On Trigger Warnings

Trigger warnings are a fairly new thing that have divided a number of people. If you haven’t seen them on the net already, they’re basically a conversational version of the warning before a TV show advising of sex, violence and all the good stuff.

Trigger warnings are a way of saying “I have something to say, but I don’t want to freak you out, so here’s a heads up if you have problems with this”. You’re letting someone know in advance that something you have to say might make them uncomfortable, or trigger a reaction in them to give them the option of whether they will choose to listen or read it.

I’ve seen plenty of people reacting to trigger warnings calling it ‘censorship’ or ‘babying’. The argument is that free speech means that someone can say what they want, and if you don’t like it, then it’s your problem. The obvious problem with this argument is that free speech only relates to the Government applying sanctions to what you say, and it doesn’t override the right of others to express their own speech in a dissenting opinion, or the right of another to feel safe.

If anything, a trigger warning helps with free speech. If I wanted to talk about something that will likely trigger someone, announcing a trigger warning before hand shifts the burden from me to watch for what I’m saying, to those who would be triggered. In a way, it’s all win-win.

I will admit to seeing a limit to where we should be warning people. Discussing events that quite commonly cause post-traumatic stress disorder is a given. However, there are things that are very common and not generally harmful that just make people uncomfortable that I would argue don’t need a trigger warning unless you know specifically that someone is triggered. I’m talking about squicks (something that you have a personal revulsion to).

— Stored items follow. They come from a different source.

Simulation summary

hafnium zirconate (HfZrO₄) (#2), hafnium-site sodium, atomically ordered alloy by HSE06 -> nearest-neighbour Na–O distance, charge state -3 2.19 Å, magnitude of the Na displacement from its lattice site for defect charge -3 0.07 Å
Formula  Space group  Functional  Fe–C nearest-neighbor distance [Å]  Fe–Ge nearest-neighbor distance [Å]
Fe₃GeC  C2/c  r²SCAN  1.91  2.44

First-principles data

Compound  Space group  Method  Result
Ba2Mg15Al2  C2/m  r2SCAN+rVV10  cell volume per atom 25.1 A^3/atom
Ba2Ti3Nb4O18  P21/c  r²SCAN  hydrogenic donor binding energy 19.7 meV; a_B* of a hydrogen-like donor 8.3 Å; effective static dielectric constant seen by a point charge 42.8
SrHfP2  R-3m  r2SCAN, harmonic  softest optical mode frequency at the Γ point (r2SCAN, negative for an unstable mode) 100 cm^-1; highest optical phonon frequency at the Gamma point calculated with r2SCAN without LO/TO splitting 331 cm^-1; lowest wavenumber of the cell-doubling phonons calculated with r2SCAN (negative if imaginary) 57 cm^-1; r2SCAN most negative phonon frequency (0 if no imaginary modes) 0 cm^-1; highest frequency in the r²SCAN phonon dispersion 334 cm^-1; r²SCAN mean phonon frequency 188 cm^-1
Y16Al15SiO48  P-1  r2SCAN0  calculated energy band gap 0.00 eV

A recoiling O atom in Si2N2O (sinoite structure, axes c < b < a, bonded to 2 Si, 200-atom cell at 0 K, kicked along [-0.25 0.08 -1], 75° from pointing at a bonded neighbour, on a line that passes 0.5 Å from the Si atom 4.8 Å ahead, one trajectory after a recoil of 10.9 eV) was studied in r2SCAN molecular dynamics, where its closest approach between any oxygen atom and any silicon atom in the cell equals 1.57 Å and its minimum Si–Si distance reached in the cell equals 2.47 Å.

Tumblr has this quite commonly. I’ve seen posts that are tagged with trigger warning for food, because someone has had a squick for food. That’s where I draw the line. People need to eat, a lot of people enjoy it quite a bit. If you have a personal revulsion toward food, then that’s your problem. Being made to feel uncomfortable about something isn’t relatable to having to relive one of the worst moments of one’s life (of course there are exceptions to each rule, but you need to know the circumstances to understand).